Saturday, August 15, 2009

Back in the Burgh

I find it unfathomable that we are actually back in the Burgh. Yes, of course, I bought return tickets several months ago, and yes, of course, I told my chair to expect me. But there was a time there in mid-July, when we were in full Dome stride, scraggly and dirty and juggling 52 visitors and work and child care and an aggressive schedule of local exploration, there for one brief instant all thoughts of the Burgh had vanished, and life was exceptionally good. Pittsburgh had begun to seem like a formal backstory, a sinister hintergrund that existed only to explain the glorious vordergrund that was Life in the Mountains. We accepted it as we once accepted that Nostromo had dabbled in the African diamond trade, and that Marlowe had had dealings with the natives: a sketchy narrative hook, quickly skimmed and dimly remembered in the eager pursuit of the Next Thing.

But for better or for worse, the hintergrund has become the vordergrund, and we are back in the land of smokestacks. Which is actually damn beautiful this time of year, with an almost jungle-like lushness in the local parks and all manner of flowers bursting from the rather too-cultivated window boxes of the local kleinburgers. In our two-month absence a 10 foot tree seems to have sprung up in the driveway, and tomato plants have sprawled so aggressively that we can't find the basement stairs. The oaks are festooned with songbirds, and the white hum of crickets lasts long into the night.

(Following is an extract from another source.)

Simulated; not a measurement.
{"formula": "Rb3GaBi2", "space_group": "Ibam", "property": "refractive index and optical absorption", "method": {"name": "r²SCAN+rVV10 by independent particles, moved to HSE06's gap, without excitons, local fields, phonons or spin–orbit coupling", "program": "dft", "known_error": "In our test on PbTe, whose gap spin–orbit coupling nearly closes, this method falsely made it a solar cell of 28% efficiency."}, "notes": ["If p, d or f levels of Bi form a band edge, spin–orbit coupling mixes them, which can shrink the spread between polarisations.", "The remaining notes are on the crystal's structure and ground state.", "Without spin–orbit coupling, the gap in r²SCAN+rVV10 of a compound of Pb, Bi or Po can be far wider than the real one, as it is in PbTe and Bi₂Te₃.", "With spin–orbit coupling a gap in r²SCAN+rVV10 is usually too narrow, so it needn't be nearer the real one than the gap without."], "caution": "Some of these results are doubtful; see the notes after them.", "structure": {"cell": {"a": 9.004, "b": 15.251, "c": 7.511}, "sites": [["Rb", "4a", 0, 0, 0.25], ["Rb", "8j", 0.1938, 0.3278, 0], ["Ga", "4b", 0.5, 0, 0.25], ["Bi", "8j", 0.1803, 0.5906, 0]], "relaxed_in": "r²SCAN+rVV10", "starting_structure": "a calculated one, made by putting other elements into a structure from the Materials Project or the Crystallography Open Database and relaxing it with the learned potential PET-OMat"}, "values": {"refractive_index_at_long_wavelengths": 3.18, "electronic_permittivity": 10.1, "refractive_index_at_589_nm": 3.11, "refractive_index_at_589_nm_by_polarisation": {"along a": 3.25, "along b": 2.52, "along c": 3.5}, "birefringence_at_long_wavelengths": 0.199, "birefringence_at_589_nm": 0.974, "abbe_number": null, "onset_of_direct_absorption_at_1_per_μm_eV": 0.64, "onset_above_band_gap_eV": 0.2, "onset_of_direct_absorption_at_10_per_μm_eV": 1.28, "direct_absorption_at_589_nm_per_μm": 27, "efficiency_of_an_ideal_solar_cell_0.5_μm_thick_by_direct_absorption_percent": 11.1}, "ground_state": {"method": "r²SCAN+rVV10", "program": "dft", "energy_above_hull_meV_per_atom": 30, "magnetic_order": "none"}, "notes_on_the_results": {"notes": ["Spin–orbit coupling takes much of HSE06's gap, so this spectrum, which lacks it, may be far from the real one.", "Every transition is moved up by 0.17 eV, which makes the least direct gap 0.48 eV, as in HSE06. The band gap in HSE06 is 0.45 eV, and without phonons nothing is absorbed between the two.", "The transition across r²SCAN+rVV10's least direct gap, at Γ, is allowed: its Kane energy 2|p|²/m is 1.39 eV, as a mean over polarisations (0.00 along a, 4.2 along b and 0.00 along c). That is summed over the 2 transitions within about 0.03 eV of the lowest.", "Some polarisation reaches 1 per μm at 0.53 eV, and at 0.71 eV all of them do, a spread of 0.18 eV. By axis, it is first reached at 0.65 eV along a, 0.53 eV along b and 0.71 eV along c.", "Up to 7 eV, the mean ε₂, smoothed by 0.1 eV, has a peak of 11 at 3.4 eV.", "Light of 589 nm lies above the direct gap, so the index there is the real part of a complex one, which we haven't tested and which can change fast with the wavelength. The mean index doesn't rise from 656 nm to 486, where it is 3.09 and 2.88, so it has no Abbe number.", "Sunlight (AM1.5G) offers 66.8 mA/cm² above the band gap of 0.45 eV, of which a film 500 nm thick on a mirror, with no reflection at its front, absorbs 62.0. With only the radiative loss of a perfect absorber with that gap, a film's efficiency would be 11.1%.", "Spin–orbit coupling, which is left out, leaves little or no band gap, and may move the onsets too. A solar cell's efficiency could be far from this one.", "The onsets share the error of HSE06's gap. In our tests on 27 semiconductors to which it gave under 1 eV, HSE06 missed the measured gap by 0.2 eV on average.", "The remaining notes are on the crystal's structure and ground state.", "Spin–orbit coupling takes the ground state's density of states at the Fermi level from 0.00 to 0.08 per eV per atom."]}, "run_times": {"this_property": ["HSE06 single point with band energies, 2 runs (12 atoms, 32 k-points): 28 s (bands at 6 k-points) and 36 s (bands at 4 k-points) on 32 vCPUs (Intel Xeon).", "r²SCAN+rVV10 single point with independent-particle optics (12 atoms, 72 k-points, 36-point k-mesh for the optics, 156 bands, k·p interpolation between the k-points): 1.8 min on 4 vCPUs (Intel Xeon).", "r²SCAN+rVV10 single point with independent-particle optics (12 atoms, 72 k-points, 1 k-point for the optics, 18 empty bands): 68 s on 4 vCPUs (Intel Xeon).", "Together these used 46 vCPU-minutes."]}}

So, barring the flight back, things are off to a good start. (The flight back could not have been worse: whether it was because or in spite of our disconsolate child and 100 pounds of hand luggage, we got stuck in Chicago and didn't pull in until 5 in the morning. Zoogle, needless to say, was delighted, principally because the delay provided an excellent excuse to wreck his already shattered sleep schedule. Last night he ran laps from 11 to 4, and he's wasted no time in breaking out into a full body flaming red stress rash. When do these creatures acquire normally responsive bodies?)

Aside from extinguishing Zoogle-flames, we're settling into what we hope will be a steady and productive routine. Miles to go in the next four months: Catalina needs to finish a chapter and half of her thesis and apply for jobs, while I need to finish at least one paper, apply for a grant, apply for jobs, and teach two or three courses (for which I have made not the slightest preparation.) Add to this the usual ratty social calendar, a teeming self-improvement agenda (yoga, bird-watching, reading: it's all there), and a growing need for downtime, and you have what is clearly an impossible set of ambitions. Our real ambition is to fail gracefully.

It has occurred to me that Zoogles' first birthday is less than two weeks away. The thought impresses itself for two reasons: one, that this means we engendered this creature almost a full two years ago, which is odd, since I have no memory of time moving since then, and two, that this blog, which has been a lovely but time-limited discipline, will need to wind to a close. Which is unfortunate, for where else will I vent my urban spleen?